Perec endeavoured throughout his writings to describe the real world and the complexity of modern society. In describing everyday life, he attempts to grasp "not what the official (institutional) discourse calls the event, the important, but what is underneath, the infra-ordinary, the background noise which constitutes every moment of our everyday life." Michael Johansson's quest is no different. By rearranging the kitchen utensils under a stool, he creates a new layout and gives a new status to all these objects.

■ Exercise: According to the passage on Perec and Michael Johansson, under what piece of furniture does Johansson rearrange the kitchen utensils?

■ Exercise data:
Relaxed structures: Fd-3m C(100) on I41/a SrWO4(001)

5 cells of C(100) on 1 of SrWO4(001), with [031] along [100]; the film is strained by −3.9% and −3.9% in the plane and +0.8% along its normal. The learned potential PET-MAD placed the film on the substrate, for up to three pairs of terminations. DFT then relaxed up to 6 Å on each side of the interface, with the rest of the substrate held and the rest of the film rigid, and the same atoms of each slab alone.

The strained slab of Fd-3m C(100) alone (C80H10), relaxed in r2SCAN+rVV10:
90
Lattice="5.4062 0 0 0 5.4062 0 0 0 28" pbc="T T F"
C 0.808 2.822 6.721
C 4.729 0.867 6.944
C 3.497 1.48 6.925
C 3.669 4.074 6.933
C 2.436 4.685 6.935
C 2.566 0.575 7.637
C 0.328 1.751 7.58
C 3.582 2.777 7.65
C 1.445 3.796 7.591
C 4.601 4.978 7.642
C 1.423 1.136 8.477
C 0.337 4.416 8.481
C 4.688 2.313 8.59
C 2.477 3.239 8.592
C 3.583 0.074 8.675
C 0.883 0.072 9.405
C 4.134 1.18 9.49
C 1.945 2.199 9.457
C 5.226 3.35 9.458
C 3.035 4.372 9.489
C 5.218 0.618 10.352
C 3.039 1.694 10.371
C 0.884 2.774 10.359
C 4.128 3.858 10.37
C 1.952 4.932 10.353
C 2.503 0.613 11.258
C 0.341 1.694 11.258
C 3.585 2.775 11.258
C 1.422 3.857 11.258
C 4.666 4.938 11.258
C 3.585 0.072 12.155
C 1.422 1.153 12.155
C 4.666 2.235 12.155
C 2.503 3.316 12.155
C 0.341 4.397 12.155
C 0.882 0.072 13.052
C 4.125 1.153 13.052
C 1.963 2.235 13.052
C 5.207 3.316 13.052
C 3.044 4.397 13.052
C 5.207 0.613 13.95
C 3.044 1.694 13.95
C 0.882 2.775 13.95
C 4.125 3.857 13.95
C 1.963 4.938 13.95
C 2.503 0.613 14.847
C 0.341 1.694 14.847
C 3.585 2.775 14.847
C 1.422 3.857 14.847
C 4.666 4.938 14.847
C 3.585 0.072 15.744
C 1.422 1.153 15.744
C 4.666 2.235 15.744
C 2.503 3.316 15.744
C 0.341 4.397 15.744
C 0.882 0.072 16.638
C 4.126 1.153 16.638
C 1.964 2.234 16.638
C 5.207 3.316 16.638
C 3.045 4.397 16.638
C 5.207 0.612 17.533
C 3.045 1.694 17.533
C 0.882 2.775 17.533
C 4.126 3.856 17.533
C 1.963 4.937 17.533
C 2.506 0.611 18.425
C 0.343 1.693 18.425
C 3.587 2.774 18.425
C 1.425 3.855 18.425
C 4.668 4.936 18.425
C 3.588 0.07 19.331
C 1.425 1.151 19.331
C 4.669 2.232 19.331
C 2.507 3.313 19.331
C 0.344 4.394 19.331
C 0.756 0.134 20.175
C 4 1.215 20.175
C 1.838 2.296 20.175
C 5.081 3.378 20.175
C 2.919 4.459 20.175
H 5.262 0.588 20.411
H 3.099 1.67 20.411
H 0.937 2.751 20.411
H 4.181 3.832 20.411
H 2.018 4.913 20.411
H 4.3 1.069 21.219
H 2.137 2.15 21.219
H 5.381 3.231 21.219
H 3.219 4.312 21.219
H 1.056 5.393 21.219

Relaxed structures: KNbO3

In KNbO3, every K atom was replaced by H or Na. Each began in the structure of KNbO3, and the atoms and the lattice relaxed within its symmetry.

NaNbO3 (R3m), unstable to distortion according to a learned potential, relaxed in PBE:
{"group": "R3m", "cell": {"a": 5.631, "c": 6.973}, "sites": [["Na", "3a", 0, 0, 0.5223], ["Nb", "3a", 0, 0, 0.0047], ["O", "9b", 0.0034, 0.5017, 0.4722]]}

Relaxed point defects in PtB (R-3m)

Each is one defect in a periodic cell, named by the atoms that it adds and removes. Nearby atoms may have rearranged, and its site needn't be the most stable one. Unless it was free, the lattice is the bulk crystal's, which may come from another functional.

Cu in place of one Pt atom (B36CuPt35), relaxed in r2SCAN:
72
Lattice="7.6975 0.8888 5.6706 3.079 7.1106 -5.6706 0 8.8883 5.6706" pbc="T T T"
Pt 4.625 7.999 -4.01
Cu 3.08 7.111 -1.794
Pt 3.093 12.443 -1.651
Pt 1.565 4.495 -1.649
Pt 6.097 7.105 -1.643
Pt 4.595 9.721 -1.641
B 3.073 3.56 -0.482
B 1.586 6.25 -0.475
B 4.568 6.244 -0.474
B 7.675 6.222 -0.495
B 3.08 8.834 -0.471
B 6.149 8.876 -0.469
B 4.618 11.528 -0.494
B 3.073 14.225 -0.486
B 3.079 7.108 0.317
B 1.551 4.445 0.493
B 4.607 4.444 0.496
B 6.153 7.117 0.501
B 9.237 7.113 0.497
B 4.625 9.764 0.505
B 7.7 9.782 0.494
B 3.076 12.431 0.482
B 6.159 12.439 0.502
B 4.617 15.107 0.499
Pt 6.148 3.567 1.648
Pt 1.565 6.234 1.648
Pt 4.591 6.235 1.648
Pt 7.691 6.226 1.646
Pt 3.077 8.856 1.649
Pt 4.612 11.546 1.648
Pt 3.076 3.541 1.663
Pt 6.174 8.894 1.67
Pt 9.239 8.893 1.666
Pt 7.71 11.557 1.653
Pt 3.076 14.208 1.657
Pt 6.158 14.218 1.654
Pt 4.605 2.653 4.033
Pt 7.692 2.68 4.026
Pt 3.076 5.32 4.033
Pt 6.154 5.347 4.015
Pt 1.537 8.001 4.03
Pt 4.631 8 4.032
Pt 7.759 8.01 4.028
Pt 9.272 10.619 4.028
Pt 3.073 10.665 4.021
Pt 6.169 10.67 4.03
Pt 7.697 13.327 4.023
Pt 4.585 13.378 4.025
B 6.159 1.777 5.192
B 4.623 4.441 5.181
B 7.706 4.466 5.17
B 3.081 7.107 5.185
B 6.183 7.123 5.174
B 1.527 9.778 5.186
B 4.623 9.78 5.181
B 7.707 9.782 5.195
B 9.241 12.43 5.167
B 6.141 12.458 5.174
B 7.701 2.668 6.165
B 6.168 5.337 6.153
B 4.622 7.998 6.169
B 7.707 8.013 6.169
B 3.084 10.667 6.152
B 6.153 10.676 6.165
B 9.233 10.658 6.171
B 7.695 13.334 6.16
Pt 7.708 4.451 7.315
Pt 6.17 7.115 7.316
Pt 4.613 9.778 7.325
Pt 7.685 9.787 7.335
Pt 9.233 12.44 7.314
Pt 6.144 8.889 9.699

Relaxed surfaces of MoAlB (Cmcm)

Miller indices refer to the conventional cell with roughly a = 3.2 Å, b = 14.0 Å, c = 3.1 Å. A slab's termination, or an adsorbate's site, needn't be the most stable one. Unless it was free, the lattice is the bulk crystal's, which may come from another functional.

A (010) slab with O added as an adsorbate (Al16B16Mo16O), relaxed in RPBE with the first 32 atoms held:
49
Lattice="0 6.4661 0 -6.2478 -3.2331 0 0 0 27.2418" pbc="T T F"
Al -3.905 0 6.041
Al -0.781 0 6.041
Al -3.905 3.233 6.041
Al -0.781 3.233 6.041
Mo -5.467 -1.617 7.603
Mo -5.467 1.617 7.603
Mo -2.343 1.617 7.603
Mo -2.343 4.85 7.603
B -3.905 0 8.365
B -0.781 0 8.365
B -3.905 3.233 8.365
B -0.781 3.233 8.365
B -5.467 0 9.309
B -2.343 0 9.309
B -5.467 3.233 9.309
B -2.343 3.233 9.309
Mo -3.905 -1.617 10.095
Mo -3.905 1.617 10.095
Mo -0.781 1.617 10.095
Mo -0.781 4.85 10.095
Al -5.467 0 11.64
Al -2.343 0 11.64
Al -5.467 3.233 11.64
Al -2.343 3.233 11.64
Al -3.905 -1.617 13.102
Al -3.905 1.617 13.102
Al -0.781 1.617 13.102
Al -0.781 4.85 13.102
Mo -5.467 0 14.647
Mo -2.343 0 14.647
Mo -5.467 3.233 14.647
Mo -2.343 3.233 14.647
B -3.905 -1.617 15.425
B -3.905 1.617 15.413
B -0.771 1.617 15.476
B -0.791 4.85 15.476
B -5.471 -1.617 16.402
B -5.484 1.616 16.379
B -2.325 1.617 16.378
B -2.338 4.849 16.403
Mo -3.905 0.018 17.074
Mo -3.905 3.215 17.074
Mo -0.781 0 17.221
Mo -0.781 3.233 17.221
Al -5.437 1.616 18.696
Al -2.373 1.617 18.695
Al -5.312 -1.616 18.848
Al -2.5 4.849 18.85
O -3.907 -1.617 19.959

A (010) slab with O added as an adsorbate (Al16B16Mo16O), relaxed in RPBE with the first 32 atoms held:
49
Lattice="0 6.4661 0 -6.2478 -3.2331 0 0 0 27.2418" pbc="T T F"
Al -3.905 0 6.041
Al -0.781 0 6.041
Al -3.905 3.233 6.041
Al -0.781 3.233 6.041
Mo -5.467 -1.617 7.603
Mo -5.467 1.617 7.603
Mo -2.343 1.617 7.603
Mo -2.343 4.85 7.603
B -3.905 0 8.365
B -0.781 0 8.365
B -3.905 3.233 8.365
B -0.781 3.233 8.365
B -5.467 0 9.309
B -2.343 0 9.309
B -5.467 3.233 9.309
B -2.343 3.233 9.309
Mo -3.905 -1.617 10.095
Mo -3.905 1.617 10.095
Mo -0.781 1.617 10.095
Mo -0.781 4.85 10.095
Al -5.467 0 11.64
Al -2.343 0 11.64
Al -5.467 3.233 11.64
Al -2.343 3.233 11.64
Al -3.905 -1.617 13.102
Al -3.905 1.617 13.102
Al -0.781 1.617 13.102
Al -0.781 4.85 13.102
Mo -5.467 0 14.647
Mo -2.343 0 14.647
Mo -5.467 3.233 14.647
Mo -2.343 3.233 14.647
B -3.91 -1.602 15.44
B -3.91 1.602 15.44
B -0.776 1.631 15.44
B -0.776 4.835 15.44
B -5.467 -1.615 16.397
B -5.467 1.615 16.397
B -2.343 1.617 16.367
B -2.343 4.85 16.367
Mo -0.805 0 17.083
Mo -3.881 3.233 17.083
Mo -3.939 0 17.192
Mo -0.747 3.233 17.192
Al -2.343 1.617 18.67
Al -2.343 4.85 18.67
Al -5.467 -1.833 18.879
Al -5.467 1.833 18.879
O -5.467 3.233 20.007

■ The completed task: Under a stool.